Authorized in 1956, the Air Force unveiled its own design for the Medal of Honor in 1965. About 50% larger than the other services' Medals of Honor, it retained the laurel wreath and oak leaves of the Army Medal which had previously been presented to members of the Army Air Service and Air Corps. It also retained the bar bearing the word "VALOR". Inside the circle of stars the helmeted profile of Minerva from the Army's medal is replaced by the head of the Statue of Liberty. Replacing the Army's eagle is the Air Force Coat of Arms.
Since the formation of a separate Air Force in 1947 there have been seventeen recipients. Prior to 1963 members of the Army Air Corps and the Air Force were awarded the Army Medal. In 1963 the Air Force acquired its own MOH design. There were thirteen recipients in Vietnam.
It is bestowed "for conspicuous gallantry and intrepidity at the risk of life, above and beyond the call of duty, in actual combat against an armed enemy force."
There were three Air Rescue and Special Operations recipients during the Vietnam War.
JAMES P. FLEMING
WILLIAM H. PITSENBARGER
GERALD O. YOUNG
The Air Force Cross was originally established by Act of Congress (Public Law 193, 65th Congress approved July 9, 1918) as the Distinguished Service Cross. Public Law 86-593, approved by Congress on July 6, 1960, amended Title 10 of the United States Code by authorizing the Air Force to present a distinctive version of the Distinguished Service Cross to Air Force recipients.

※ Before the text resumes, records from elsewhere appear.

DFT results

At the r²SCAN on r²SCAN+rVV10 geometries level, an unsupported 8-cation-layer ZrO₂ (111) slab cleaved from the centrosymmetric orthorhombic Pbcn phase (indexed on a 5.0 × 5.6 × 5.2 Å cell, bare) (remark: not checked against measurements; the Pbcn crystal isn't quite a minimum; it may have no barrier to the lower form; only metastable) shows a specific surface energy (mean of both faces) of 1.32 J/m^2, an E − E(bulk monoclinic P21/c) of 374.3 meV per cation and an absolute vacuum-level difference between the two surfaces of 0.01 eV.
According to r²SCAN+rVV10, a free-standing (101) film of 8 cation layers cut from tetragonal (P42/nmc) HfO2 (indexed on a 3.6 × 3.6 × 5.2 Å cell, with 4 × (O replaced by 2 F) on each face per 45 Å² cell) (remark: not checked against measurements; it may have no barrier to the lower form; only metastable) has a specific surface energy (mean of both faces, relative to the crystal and free HF and H2O at 0 K) of -0.95 J/m^2, a total energy referenced to the monoclinic (P21/c) bulk crystal and isolated HF and H₂O at T = 0 K of -38.1 meV per cation, a ΔE per O → 2 F exchange vs. the bare slab (HF in, H₂O out, negative if favorable) of -1.750 eV, a ΔE above the lowest-energy configuration found for the same film of 54 meV per cation, an absolute vacuum-level difference between the two surfaces of 0.16 eV and an ionization energy shift with respect to the bare film (referenced to the bulk band edge, average of both faces) of 0.54 eV.
At the LDA on r²SCAN+rVV10 geometries level, an isolated slab with 5 metal-atom layers built from bulk P21/c Hf₀.₅Zr₀.₅O₂ in the (111) orientation (Hf and Zr in alternate planes, with 1 × (O replaced by 2 Cl) on each face per 49 Å² cell) (remark: not checked against measurements) shows a specific surface energy (mean of both faces, relative to the crystal and free HCl and H2O at 0 K) of 1.00 J/m^2, a total energy referenced to the monoclinic (P21/c) bulk crystal and isolated HCl and H₂O at T = 0 K of 306.5 meV per cation, a ΔE per O → 2 Cl exchange vs. the bare slab (HCl in, H₂O out, negative if favorable) of -1.761 eV and an absolute vacuum-level difference between the two surfaces of 0.01 eV.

ordered In1.5Ga0.5O3 in #206
functional: HSE
total magnetic moment per atom: 0.0 μB per atom

Ga3SiCN3 in #6
functional: r2SCAN with the gap of HSE06, with independent particles
largest principal refractive index at 1550 nm: 2.31

CaV3O5 in #63
functional: r2SCAN+rVV10
G-modulus: 89 GPa
elastic modulus: 229 GPa

Mg2Si2SbP3 in C2, (40-1) surface
functional: r²SCAN
γ_surf: 0.8 J m⁻²

Fe3Ni2 in I4/mmm
functional: r²SCAN
total magnetic moment per atom: 2.0 μB per atom
experimental value: Fe0.6Ni0.4 (alloy, Fm-3m): saturation moment per atom 1.82 μB

Co in Im-3m, (110) surface
functional: r²SCAN
vacuum work function: 4.9 eV
experimental value: Co (P63/mmc): work function 5 eV (UPS)

Nb6GaC4 in #63
functional: r²SCAN
bulk modulus B: 239 GPa

In7AlP8 in F-43m
functional: r2SCAN+rVV10
calculated band gap: 1.4 eV

Sc5GeTe4 in #87
functional: r2SCAN+rVV10
density: 5.50 g/cm3
decomposition energy ΔE_d (compound minus competing phases): 24 meV per atom
cohesive energy: 4.81 eV atom⁻¹
total density of states (TDOS) at E_F: 0.61 per eV per atom

AgZnGaTe3 in P-4
functional: DD-r2SCANH with spin-orbit coupling
offset of the lowest direct gap above the band gap computed with DD-r²SCANH: 0.00 eV

SrMg3Ga2 in #191
functional: r²SCAN
spectral bandwidth of optical hyperbolicity: 0.00 eV
chroma C*: 4
L* value: 85
a*: 2
yellowness (b*): 4
plasma energy (minimum over polarisation directions): 5.07 eV

CrRu3 in #194
functional: GGA-PBEsol
G-modulus: 180 GPa
elastic modulus: 455 GPa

The Air Force Cross is the second highest decoration awarded by the Air Force and is given for extraordinary heroism not justifying the award of a Medal of Honor. It may be awarded to any person who, while serving in any capacity with the U.S. Air Force, distinguishes himself by extraordinary heroism (1) in action against an enemy of the United States; (2) while engaged in military operations involving conflict with an opposing foreign force; or, (3) while serving with friendly foreign forces engaged in an armed conflict against an opposing armed force in which the United States is not a belligerent party. Like the Distinguished Service Cross, the Air Force Cross is presented in the name of the President, although the Air Force itself actually controls this award.